Now, suppose you have two vector fields on a surface $\Sigma$, call them $v_1$ and $v_2$. Let's make the assumption that the two vector fields vanish at the same set of points. Then, we can write $v_1 = A v_2$, where at each point $z\in \Sigma$, $A(z)$ is a linear map from $T_z \Sigma \to T_z\Sigma$ and has positive determinant in an oriented basis (its existence and non-degeneracy use the assumption that the two vector fields vanish together). Now, by a polar decomposition, you can write this as some positive definite matrix times a unitary complex matrix, i.e. times a rotation matrix. You can identify rotation matrices with $S^1$, and this gives you the map you were looking for.

Here's an illustration of why we want a reference vector field. Consider the surface to be the annulus in the complex plane with coordinates $z = x+iy$ given by $1/2 \le |z| \le 2$. Now look at the radial vector field $x\partial_x + y \partial_y$. If you look at the winding number of this with respect to the vector field $\partial_x$, you get $1$ (maybe $-1$, I haven't checked the sign). If, however, you change to polar coordinates, your annulus looks like some $I \times S^1$ for $I$ an interval, with coordinates $s+it$, with $t$ an angular variable in $S^1$. Then, it is natural to take a reference vector field by $\partial_t$. It's an easy exercise to check that my vector field is a multiple of $\partial_s$, and thus has winding number $0$ with respect to this vector field.

Another way of saying what I am saying: on an oriented surface, a non-vanishing vector field gives a trivialisation of the tangent bundle since the tangent bundle is a complex line bundle. The reference vector field is just a choice of trivialisation.
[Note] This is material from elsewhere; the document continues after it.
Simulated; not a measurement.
{"material": "amorphous Ge₃₉Se₆₁", "family": "chalcogenide glasses", "design": {"Ge": 39, "As": 0, "Sb": 0, "Si": 0, "Ga": 0, "chalcogens": {"Se": 100}}, "nominal_atomic_percent": {"Ge": 39, "Se": 61.0}, "method": "One small cell of this glass, which a learned potential quenched from the melt. r²SCAN-D3 in the DFT code relaxed the atoms without spin, in a cell whose volume the potential had set, and HSE06 was run on the result. A gap lies between a cell's highest filled and lowest empty levels at Γ. The gap without tail states leaves about four orbitals per hundred atoms out of each band. The formation energy is from the elements' crystals, with no correction. The quench is many orders of magnitude faster than any real melt's, and the glass has no hydrogen or pores, so a deposited film may be denser or lighter. This composition may crystallise or unmix when it is really melted. In tests r²SCAN-D3 lowered the potential's resting cells by 20 to 75 meV/atom, so the potential's structures are approximate.", "check_against_measurements": "None of these values has been checked against measurements.", "atoms_in_the_cell": {"Ge": 31, "Se": 49}, "shows_crystalline_order": false, "formation_energy_ev_per_atom": -0.171, "r2scan_gap_ev": 0.556, "r2scan_gap_without_tail_states_ev": 1.419, "hse06_gap_ev": 0.958, "hse06_gap_without_tail_states_ev": 1.857, "relaxation": {"converged": true, "steps": 19, "energy_change_ev": -2.661, "largest_force_left_ev_per_angstrom": 0.036}, "structure_from_the_learned_potential": {"cubic_cell_side_angstrom": 13.275, "positions_angstrom": {"Ge": [[8.66, 0.117, 9.817], [0.748, 5.315, 9.636], [1.06, 10.628, 4.322], [12.366, 3.913, 4.707], [8.073, 11.861, 3.067], [5.916, 2.643, 4.674], [8.115, 7.205, 8.163], [9.639, 1.991, 3.468], [0.488, 11.267, 1.268], [12.161, 11.917, 11.262], [8.625, 3.893, 8.431], [4.7, 9.948, 4.999], [12.668, 1.645, 12.647], [12.98, 8.499, 8.363], [11.213, 4.755, 1.571], [3.071, 11.701, 11.96], [5.732, 8.077, 10.439], [2.033, 1.457, 4.697], [5.816, 12.707, 6.028], [2.705, 1.967, 11.143], [5.224, 4.869, 2.664], [6.668, 8.565, 2.381], [11.436, 5.986, 11.734], [11.361, 5.664, 6.458], [8.354, 12.873, 6.413], [9.413, 9.495, 10.345], [4.68, 6.956, 0.411], [6.256, 2.165, 10.05], [0.211, 2.337, 7.726], [6.154, 10.835, 12.738], [12.967, 11.71, 6.252]], "Se": [[0.588, 10.685, 8.293], [5.549, 2.535, 2.329], [11.813, 1.542, 4.262], [8.866, 5.813, 6.331], [11.863, 4.71, 8.69], [4.358, 1.457, 6.049], [8.587, 5.813, 10.015], [1.691, 7.154, 8.504], [9.533, 11.493, 4.884], [0.637, 5.756, 11.929], [10.131, 0.094, 7.988], [2.183, 3.356, 9.184], [11.944, 8.009, 6.281], [4.865, 2.615, 11.905], [8.72, 0.526, 1.813], [6.492, 8.385, 4.744], [5.754, 7.448, 8.143], [8.539, 2.256, 10.887], [8.835, 9.494, 8.063], [4.692, 9.277, 1.129], [4.539, 12.641, 0.211], [4.713, 10.934, 7.138], [12.034, 12.802, 0.498], [1.578, 2.261, 13.22], [6.118, 3.725, 8.317], [12.744, 9.732, 2.749], [12.164, 0.984, 10.446], [2.637, 8.827, 4.666], [0.033, 4.703, 2.624], [6.338, 13.17, 9.285], [10.899, 3.236, 13.027], [11.659, 8.499, 10.509], [5.626, 11.977, 3.639], [4.297, 6.463, 11.417], [9.379, 4.321, 3.052], [5.493, 4.955, 5.009], [2.463, 13.101, 10.156], [2.091, 12.198, 2.757], [9.469, 11.724, 11.413], [10.918, 6.913, 0.694], [1.418, 10.128, 12.665], [1.42, 0.166, 6.733], [4.701, 10.287, 10.674], [3.206, 5.65, 1.728], [7.777, 8.341, 11.757], [8.166, 1.971, 5.449], [8.52, 9.921, 1.707], [1.268, 3.693, 5.844], [6.869, 6.256, 1.39]]}}, "structure_relaxed_by_dft": {"cubic_cell_side_angstrom": 13.275, "positions_angstrom": {"Ge": [[8.695, 0.078, 9.814], [0.743, 5.28, 9.489], [1.181, 10.698, 4.351], [11.915, 3.716, 4.772], [8.163, 11.547, 3.232], [5.864, 2.622, 4.57], [7.957, 7.235, 8.443], [9.457, 1.759, 3.469], [0.784, 11.471, 1.293], [12.103, 11.888, 11.384], [8.818, 4.049, 8.101], [4.79, 10.023, 4.966], [12.848, 1.622, 12.598], [13.216, 8.665, 8.671], [11.16, 4.621, 1.473], [3.407, 11.989, 11.82], [5.36, 8.094, 10.628], [1.81, 1.684, 4.545], [5.999, 12.82, 6.449], [2.832, 2.179, 10.961], [5.094, 4.902, 2.68], [6.585, 8.524, 2.334], [11.416, 5.957, 11.487], [11.424, 6.193, 6.375], [8.381, 11.564, 6.87], [9.586, 9.238, 11.048], [4.319, 7.123, 0.489], [6.386, 2.318, 9.775], [0.065, 2.216, 7.602], [6.362, 10.824, 12.717], [13.041, 11.63, 6.426]], "Se": [[0.884, 10.809, 8.52], [5.495, 2.634, 2.194], [11.582, 1.165, 4.234], [8.754, 6.181, 6.462], [11.893, 4.867, 8.527], [4.197, 1.415, 5.712], [8.607, 5.68, 10.046], [1.81, 7.14, 8.481], [9.751, 11.18, 4.916], [0.587, 5.263, 11.786], [10.02, 13.045, 7.892], [2.142, 3.327, 8.905], [11.835, 8.598, 6.794], [4.96, 3.035, 11.558], [8.59, 0.18, 1.864], [6.454, 8.305, 4.679], [5.557, 7.427, 8.377], [8.585, 2.294, 10.711], [8.752, 9.476, 8.743], [4.638, 9.42, 1.208], [4.854, 12.897, 0.044], [4.532, 10.926, 7.072], [12.211, 12.91, 0.622], [1.824, 2.112, 13.136], [6.272, 3.696, 7.932], [12.985, 9.829, 2.559], [12.349, 0.923, 10.426], [2.851, 8.905, 4.318], [13.094, 4.494, 2.744], [6.314, 13.219, 9.308], [10.986, 3.003, 12.975], [12.177, 8.481, 10.822], [5.815, 11.914, 3.703], [3.511, 6.939, 11.593], [9.214, 4.038, 2.76], [5.463, 4.947, 4.981], [2.825, 0.053, 9.938], [2.282, 12.351, 2.841], [9.35, 11.835, 11.568], [10.798, 6.744, 0.59], [1.651, 10.544, 12.51], [1.451, 0.245, 6.608], [4.937, 10.492, 10.585], [3.021, 5.757, 1.889], [7.249, 8.092, 11.965], [8.004, 1.892, 5.373], [8.511, 9.706, 1.689], [0.975, 3.743, 5.829], [6.578, 6.298, 1.21]]}}, "run_times": ["a learned potential's quench at 0.5 K/ps in LAMMPS, 4 melts to a run, 4 runs (400 atoms): 5,039 to 5,072 s each on 4 vCPUs (AMD EPYC).", "a learned potential's quench of 6 small cells in LAMMPS (80 atoms): 164 s on 4 vCPUs (AMD EPYC).", "r²SCAN-D3 relaxation, 6 runs (79 to 80 atoms): 274 to 833 s each on 16 vCPUs (Intel Xeon).", "r²SCAN-D3 single point, 6 runs (79 to 80 atoms): 37 to 60 s each on 16 vCPUs (Intel Xeon).", "HSE06 single point, 6 runs (79 to 80 atoms): 274 to 639 s each on 16 vCPUs (Intel Xeon)."]}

In what I have said, some care needs to be taken when the reference vector field vanishes. In that case, I think that you want to cut out a small neighbourhood of the zero of the reference vector field, and study the winding number as above on the complement. You then probably want to look at the index of these vector fields at that point. I haven't thought about this aspect enough.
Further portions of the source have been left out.